- _WHAT THE TASK REQUIRES_: The data below holds the lines to copy: everything from the line containing "N -1.411 6.38 -6.534" to the line containing "N 8.625 10.988 -2.177", both ends included, set down exactly.

- _AVAILABLE RECORDS_:
────

Si -5.175 -1.173 3.636
N -6.277 -11.252 3.655
Si -7.846 -10.498 3.685
N -0.001 -8.769 3.672
N -2.839 -8.63 3.69
Si -8.953 -7.739 3.657
N -6.574 -2.185 3.651
N -3.735 -10.972 5.02
Si -5.344 -11.656 5.081
Si -3.592 -9.246 5.09
N -5.175 -8.568 5.106
N -1.391 -6.785 5.112
Si -6.19 -5.43 5.082
Si 1.376 -5.416 5.068
Si -1.604 -5.069 5.105
N -7.564 -4.385 5.129
N -4.826 -4.364 5.052
N -0.032 -4.387 5.098
Si -7.38 -2.669 5.102
N -6.029 -11.239 6.526
Si -6.032 -8.102 6.549
Si -1.376 -7.763 6.538
N -6.097 -6.343 6.536
N -2.517 -4.678 6.519
Si -4.038 -3.885 6.527
N -6.564 -2.153 6.549
N -2.773 -8.781 6.55
N 1.39 -6.372 6.553
N -5.144 -8.536 8.004
N -1.46 -6.832 7.994
Si -1.731 -5.114 7.993
N -4.823 -4.367 7.98

A periodic cell (MnN48Si35, charge -2, atomic moments summing to 4.5 μB), relaxed in r2SCAN:
84
Lattice="3.8028 -6.5866 5.8122 -7.6055 0 5.8122 -3.8028 -6.5866 -5.8122" pbc="T T T"
N -2.797 -8.742 -2.177
N -2.393 -4.584 -2.181
Si -4.021 -3.95 -2.156
N -6.274 -6.436 -2.144
N -1.159 -11.041 -0.953
Si -3.578 -9.282 -0.72
N -5.174 -8.573 -0.723
N -8.988 -6.811 -0.745
N -1.454 -6.76 -0.738
Si -6.199 -5.444 -0.727
Si -1.583 -5.045 -0.733
N -4.777 -4.461 -0.666
N -1.375 -1.956 -0.737
Mn -0.279 -10.52 0.73
N -7.598 -8.779 0.707
N -2.79 -8.744 0.727
N 0.025 -8.562 0.739
Si -6.005 -8.111 0.73
Si -8.975 -7.724 0.728
Si -1.379 -7.7 0.731
N -6.189 -6.39 0.74
N -2.389 -4.579 0.738
Si -3.988 -3.92 0.744
N -3.799 -2.201 0.733
Si -2.212 -1.504 0.72
Si -2.46 -12.04 2.217
Si -5.419 -11.66 2.178
N -3.842 -10.989 2.157
Si -3.583 -9.282 2.175
N -5.176 -8.565 2.183
N -8.98 -6.808 2.2
N -1.47 -6.763 2.201
Si -6.202 -5.44 2.188
Si 1.407 -5.417 2.175
Si -9.158 -5.07 2.171
Si -1.574 -5.05 2.19
N -7.553 -4.39 2.226
N -4.792 -4.434 2.184
N 0.016 -4.376 2.186
Si -7.39 -2.678 2.18
Si 0.217 -2.659 2.182
N -1.375 -1.966 2.176
N -1.147 -11.066 2.409
N -6.221 -11.208 3.631
Si -7.825 -10.514 3.617
N -7.599 -8.787 3.626
N -2.794 -8.752 3.628
Si -6.011 -8.118 3.645
Si 1.567 -8.129 3.606
Si -1.382 -7.751 3.623
Si -8.978 -7.747 3.649
N -6.178 -6.386 3.642
N 1.32 -6.425 3.584
N -2.42 -4.6 3.638
Si -4.003 -3.915 3.623
N -6.578 -2.173 3.633
N -3.801 -2.214 3.607
Si -2.214 -1.54 3.64
Si -5.172 -1.162 3.626
N -0.016 -8.808 3.662
N -3.751 -10.978 5.041
Si 1.345 -5.452 5.039
Si -5.355 -11.66 5.092
Si -3.587 -9.267 5.079
N -5.154 -8.542 5.088
N -1.428 -6.802 5.084
Si -6.206 -5.414 5.081
Si -1.607 -5.077 5.09
N -7.59 -4.376 5.097
N -4.817 -4.384 5.059
N -0.038 -4.402 5.089
Si -7.393 -2.657 5.084
N -6.046 -11.25 6.538
N -2.773 -8.778 6.537
Si -6.011 -8.064 6.537
Si -1.38 -7.751 6.533
N 1.369 -6.381 6.533
N -6.101 -6.321 6.526
N -2.45 -4.635 6.53
Si -4.014 -3.904 6.516
N -6.585 -2.155 6.539
N -4.811 -4.39 7.945
N -5.152 -8.54 7.988
N -1.421 -6.802 7.983

A periodic cell (MnN48Si35, atomic moments summing to 2.8 μB), relaxed in r2SCAN:
84
Lattice="3.8028 -6.5866 5.8122 -7.6055 0 5.8122 -3.8028 -6.5866 -5.8122" pbc="T T T"
N -2.782 -8.762 -2.179
N -6.22 -6.397 -2.159
N -2.414 -4.602 -2.157
N -1.053 -11.009 -0.882
Si -3.588 -9.27 -0.729
N -5.17 -8.56 -0.723
N -9.018 -6.794 -0.735
N -1.423 -6.785 -0.726
Si -6.219 -5.434 -0.714
Si -1.583 -5.059 -0.711
N -4.816 -4.416 -0.675
N -1.369 -1.964 -0.729
Mn -0.276 -10.533 0.726
N -7.603 -8.778 0.713
N -2.772 -8.784 0.727
N 0 -8.718 0.726
Si -6.01 -8.106 0.726
Si -8.984 -7.735 0.725
Si -1.401 -7.724 0.73
N -6.199 -6.385 0.735
N -2.415 -4.602 0.74
N -3.792 -2.188 0.735
Si -2.2 -1.508 0.727
Si -4.003 -3.906 0.753
Si -2.432 -12.029 2.206
Si -5.394 -11.657 2.164
N -3.806 -10.983 2.176
Si -3.589 -9.269 2.183
N -5.169 -8.556 2.176
N -9.019 -6.791 2.185
N -1.425 -6.787 2.187
Si -6.221 -5.433 2.182
Si 1.391 -5.429 2.167
Si -9.194 -5.069 2.205
Si -1.582 -5.061 2.187
N -7.603 -4.392 2.185
N -4.82 -4.413 2.19
N 0.009 -4.388 2.181
Si -7.392 -2.676 2.178
Si 0.216 -2.671 2.179
N -1.369 -1.964 2.182
N -1.051 -11.016 2.334
N -6.222 -11.196 3.61
Si -7.805 -10.488 3.569
N -7.6 -8.773 3.611
N -2.784 -8.764 3.635
Si -6.008 -8.104 3.627
Si 1.592 -8.113 3.627
Si -8.987 -7.742 3.636
Si -1.381 -7.745 3.635
N -6.195 -6.381 3.633
N 1.389 -6.396 3.608
N -2.421 -4.609 3.634
Si -4.008 -3.914 3.63
N -6.583 -2.177 3.63
N -3.8 -2.201 3.63
Si -2.209 -1.528 3.638
Si -5.18 -1.159 3.627
Si -0.201 -10.494 3.696
N 0.001 -8.781 3.652
Si -5.391 -11.658 5.058
N -3.8 -10.979 5.084
Si -3.59 -9.263 5.086
N -5.174 -8.561 5.079
N -1.41 -6.794 5.086
Si -6.218 -5.429 5.081
Si 1.372 -5.442 5.056
Si -1.591 -5.071 5.083
N -7.596 -4.388 5.091
N -4.818 -4.411 5.071
N -0.003 -4.397 5.082
Si -7.39 -2.67 5.085
N -6.206 -11.226 6.538
N -2.78 -8.766 6.538
Si -5.998 -8.104 6.534
Si -1.378 -7.745 6.537
N -6.186 -6.38 6.529
N 1.434 -6.362 6.537
N -2.423 -4.613 6.527
Si -4.007 -3.908 6.51
N -6.583 -2.17 6.538
N -4.815 -4.41 7.941
N -5.174 -8.564 7.989
N -1.406 -6.794 7.987

A periodic cell (MnN48Si35, charge +2, atomic moments summing to 1.1 μB), relaxed in r2SCAN:
84
Lattice="3.8028 -6.5866 5.8122 -7.6055 0 5.8122 -3.8028 -6.5866 -5.8122" pbc="T T T"
N -2.776 -8.774 -2.175
N -6.188 -6.379 -2.179
N -2.422 -4.611 -2.164
N -1.019 -11.011 -0.762
Si -3.599 -9.258 -0.73
N -5.175 -8.553 -0.725
N -9.016 -6.789 -0.729
N -1.412 -6.786 -0.724
Si -6.208 -5.431 -0.721
Si -1.585 -5.056 -0.707
N -4.821 -4.396 -0.717
N -1.372 -1.973 -0.732
Mn -0.219 -10.489 0.727
N -7.603 -8.771 0.738
N -2.782 -8.778 0.728
N 0.01 -8.75 0.723
Si -6.007 -8.097 0.725
Si -8.992 -7.736 0.727
Si -1.443 -7.702 0.73
N -6.191 -6.376 0.725
N -2.423 -4.607 0.735
Si -4.008 -3.91 0.738
N -3.796 -2.193 0.711
Si -2.199 -1.529 0.724
Si -2.469 -12.048 2.179
Si -5.404 -11.662 2.159
N -3.811 -10.975 2.179
N -1.024 -11.011 2.215
Si -3.6 -9.256 2.183
N -5.178 -8.553 2.18
N -9.022 -6.788 2.183
N -1.409 -6.785 2.182
Si -6.208 -5.432 2.176
Si 1.388 -5.417 2.178
Si -9.176 -5.074 2.221
Si -1.588 -5.052 2.184
N -7.6 -4.389 2.175
N -4.823 -4.398 2.181
N 0.006 -4.388 2.181
Si -7.378 -2.669 2.179
Si 0.216 -2.671 2.177
N -1.37 -1.971 2.179
N -6.226 -11.198 3.618
Si -7.792 -10.48 3.59
N -2.773 -8.774 3.628
N 0.008 -8.771 3.601
Si -5.999 -8.086 3.631
Si 1.614 -8.099 3.629
Si -9.001 -7.736 3.637
Si -1.388 -7.733 3.631
N -6.194 -6.373 3.631
N 1.423 -6.375 3.63
N -2.426 -4.61 3.632
Si -4.011 -3.909 3.631
N -6.581 -2.174 3.63
N -3.797 -2.19 3.633
Si -2.202 -1.526 3.631
Si -5.183 -1.157 3.627
Si -0.185 -10.482 3.674
N -7.602 -8.767 3.656
Si -5.374 -11.664 5.045
N -3.798 -10.977 5.085
Si -3.577 -9.257 5.085
N -5.166 -8.557 5.079
N -1.397 -6.79 5.081
Si 1.335 -5.458 5.086
Si -6.217 -5.42 5.078
Si -1.604 -5.068 5.081
N -7.601 -4.386 5.082
N -4.821 -4.398 5.081
N -0.005 -4.39 5.09
Si -7.388 -2.667 5.084
N -6.208 -11.189 6.538
N -2.776 -8.762 6.536
Si -5.939 -8.073 6.537
Si -1.377 -7.74 6.533
N -6.187 -6.372 6.537
N 1.413 -6.385 6.538
N -2.431 -4.611 6.531
Si -4.012 -3.905 6.525
N -6.582 -2.174 6.537
N -5.166 -8.56 7.99
N -1.394 -6.792 7.986
N -4.818 -4.396 7.98

A periodic cell (MnN96Si71, charge +1, atomic moments summing to 1.9 μB), relaxed in r2SCAN:
168
Lattice="0 13.1731 0 11.4083 6.5866 0 -3.8028 6.5866 -11.6244" pbc="T T T"
N -2.416 8.566 -10.898
N 1.018 10.997 -10.899
N 3.803 10.973 -10.898
Si 5.396 11.642 -10.898
Si -2.15 11.685 -10.899
Si 2.425 12.015 -10.899
N -2.384 13.388 -10.899
N 5.213 13.374 -10.899
N 1.369 15.142 -10.901
Si -0.213 15.853 -10.902
Mn 7.362 15.874 -10.897
N -2.785 17.588 -10.898
N -0.003 17.569 -10.898
N 4.828 17.561 -10.898
N 7.613 17.609 -10.898
Si 1.589 18.241 -10.897
Si -1.385 18.605 -10.898
Si 6.169 18.641 -10.896
N 1.405 19.964 -10.896
N 5.177 21.728 -10.895
Si 3.59 22.431 -10.895
N 3.796 15.366 -9.45
N -1.422 6.383 -9.444
Si -1.581 8.099 -9.412
N -0.002 8.781 -9.447
N 2.782 8.76 -9.443
Si 0.219 10.496 -9.444
N -1.37 11.204 -9.444
N 6.231 11.201 -9.444
N 2.396 12.965 -9.448
Si -2.418 14.338 -9.44
Si 5.147 14.301 -9.439
Si 2.199 14.687 -9.45
N 6.577 15.318 -9.385
N -1.018 15.353 -9.449
Si 4.003 17.081 -9.438
N 2.429 17.793 -9.445
N 6.186 19.557 -9.442
Si 1.386 20.909 -9.444
Si 6.016 21.291 -9.441
N 7.608 21.958 -9.447
Si 7.817 23.676 -9.444
Si -1.386 5.43 -7.986
N -2.422 8.56 -7.977
Si 3.592 9.258 -7.989
N 1.018 10.997 -7.994
N 3.803 10.973 -7.993
Si 5.394 11.643 -7.988
Si -2.207 11.664 -7.989
Si 2.423 12.014 -7.992
N -2.393 13.383 -7.994
N 5.206 13.372 -7.986
N 1.373 15.143 -7.998
Si -0.21 15.85 -7.997
N -0.002 17.567 -7.994
N 4.822 17.575 -7.994
N 7.607 17.569 -8.008
Si 1.59 18.242 -7.99
Si 6.217 18.604 -7.987
N 1.407 19.966 -7.991
N 5.178 21.729 -7.991
N 8.623 24.171 -7.991
Si 7.413 15.855 -7.949
N -1.411 6.38 -6.534
Si 1.385 7.742 -6.537
Si -1.585 8.103 -6.521
N 0.002 8.782 -6.539
N 2.786 8.76 -6.538
Si 0.21 10.499 -6.54
Si 7.815 10.498 -6.537
N -1.377 11.203 -6.542
N 6.231 11.201 -6.537
N 2.394 12.965 -6.543
Si 5.183 14.328 -6.532
Si 2.212 14.689 -6.548
N 6.589 15.349 -6.521
N -1.018 15.351 -6.547
N 3.803 15.367 -6.544
Si 4.01 17.083 -6.536
N 2.428 17.791 -6.54
N 6.194 19.552 -6.54
Si 8.987 20.919 -6.54
Si 6.014 21.278 -6.537
N 7.605 21.955 -6.54
N 0.001 4.391 -5.082
Si 1.592 5.069 -5.087
Si -1.383 5.429 -5.083
N 1.41 6.792 -5.085
N 5.179 8.555 -5.085
Si 3.595 9.26 -5.086
N 1.017 10.997 -5.089
N 3.804 10.976 -5.086
N 8.624 10.995 -5.084
Si 5.394 11.653 -5.084
Si 2.421 12.014 -5.09
N 5.214 13.379 -5.083
N 1.378 15.143 -5.097
N 8.983 15.142 -5.076
Si -0.205 15.848 -5.101
Si 7.4 15.848 -5.069
N 4.819 17.583 -5.086
N 7.606 17.565 -5.088
Si 9.198 18.242 -5.086
Si 6.222 18.603 -5.085
N 9.017 19.966 -5.09
N -1.017 2.176 -3.65
Si 2.217 14.688 -3.651
N 2.427 4.617 -3.632
N 6.197 6.378 -3.633
Si 1.383 7.745 -3.636
Si 6.012 8.103 -3.633
N 0.001 8.783 -3.631
N 2.785 8.764 -3.634
N 7.604 8.781 -3.63
Si 0.21 10.499 -3.636
Si 7.813 10.497 -3.635
N 6.231 11.204 -3.63
N 2.392 12.967 -3.638
N 9.997 12.965 -3.628
Si 5.187 14.327 -3.631
Si 9.819 14.692 -3.625
N 6.588 15.348 -3.624
N 3.805 15.367 -3.634
Si 4.013 17.084 -3.634
N 10.033 17.788 -3.635
Si 8.985 20.916 -3.64
Si -0.192 2.682 -2.222
N 0.001 4.396 -2.163
Si 1.596 5.077 -2.185
Si 6.226 5.429 -2.182
N 1.41 6.796 -2.18
N 5.176 8.556 -2.181
Si 3.593 9.264 -2.184
N 1.017 10.998 -2.182
N 3.801 10.981 -2.178
N 8.625 10.988 -2.177
Si 5.392 11.655 -2.18
Si 2.417 12.016 -2.187
Si 10.019 12.017 -2.182
N 5.21 13.379 -2.177
N 1.38 15.146 -2.195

────

- _RESULT_:
N -1.411 6.38 -6.534
Si 1.385 7.742 -6.537
Si -1.585 8.103 -6.521
N 0.002 8.782 -6.539
N 2.786 8.76 -6.538
Si 0.21 10.499 -6.54
Si 7.815 10.498 -6.537
N -1.377 11.203 -6.542
N 6.231 11.201 -6.537
N 2.394 12.965 -6.543
Si 5.183 14.328 -6.532
Si 2.212 14.689 -6.548
N 6.589 15.349 -6.521
N -1.018 15.351 -6.547
N 3.803 15.367 -6.544
Si 4.01 17.083 -6.536
N 2.428 17.791 -6.54
N 6.194 19.552 -6.54
Si 8.987 20.919 -6.54
Si 6.014 21.278 -6.537
N 7.605 21.955 -6.54
N 0.001 4.391 -5.082
Si 1.592 5.069 -5.087
Si -1.383 5.429 -5.083
N 1.41 6.792 -5.085
N 5.179 8.555 -5.085
Si 3.595 9.26 -5.086
N 1.017 10.997 -5.089
N 3.804 10.976 -5.086
N 8.624 10.995 -5.084
Si 5.394 11.653 -5.084
Si 2.421 12.014 -5.09
N 5.214 13.379 -5.083
N 1.378 15.143 -5.097
N 8.983 15.142 -5.076
Si -0.205 15.848 -5.101
Si 7.4 15.848 -5.069
N 4.819 17.583 -5.086
N 7.606 17.565 -5.088
Si 9.198 18.242 -5.086
Si 6.222 18.603 -5.085
N 9.017 19.966 -5.09
N -1.017 2.176 -3.65
Si 2.217 14.688 -3.651
N 2.427 4.617 -3.632
N 6.197 6.378 -3.633
Si 1.383 7.745 -3.636
Si 6.012 8.103 -3.633
N 0.001 8.783 -3.631
N 2.785 8.764 -3.634
N 7.604 8.781 -3.63
Si 0.21 10.499 -3.636
Si 7.813 10.497 -3.635
N 6.231 11.204 -3.63
N 2.392 12.967 -3.638
N 9.997 12.965 -3.628
Si 5.187 14.327 -3.631
Si 9.819 14.692 -3.625
N 6.588 15.348 -3.624
N 3.805 15.367 -3.634
Si 4.013 17.084 -3.634
N 10.033 17.788 -3.635
Si 8.985 20.916 -3.64
Si -0.192 2.682 -2.222
N 0.001 4.396 -2.163
Si 1.596 5.077 -2.185
Si 6.226 5.429 -2.182
N 1.41 6.796 -2.18
N 5.176 8.556 -2.181
Si 3.593 9.264 -2.184
N 1.017 10.998 -2.182
N 3.801 10.981 -2.178
N 8.625 10.988 -2.177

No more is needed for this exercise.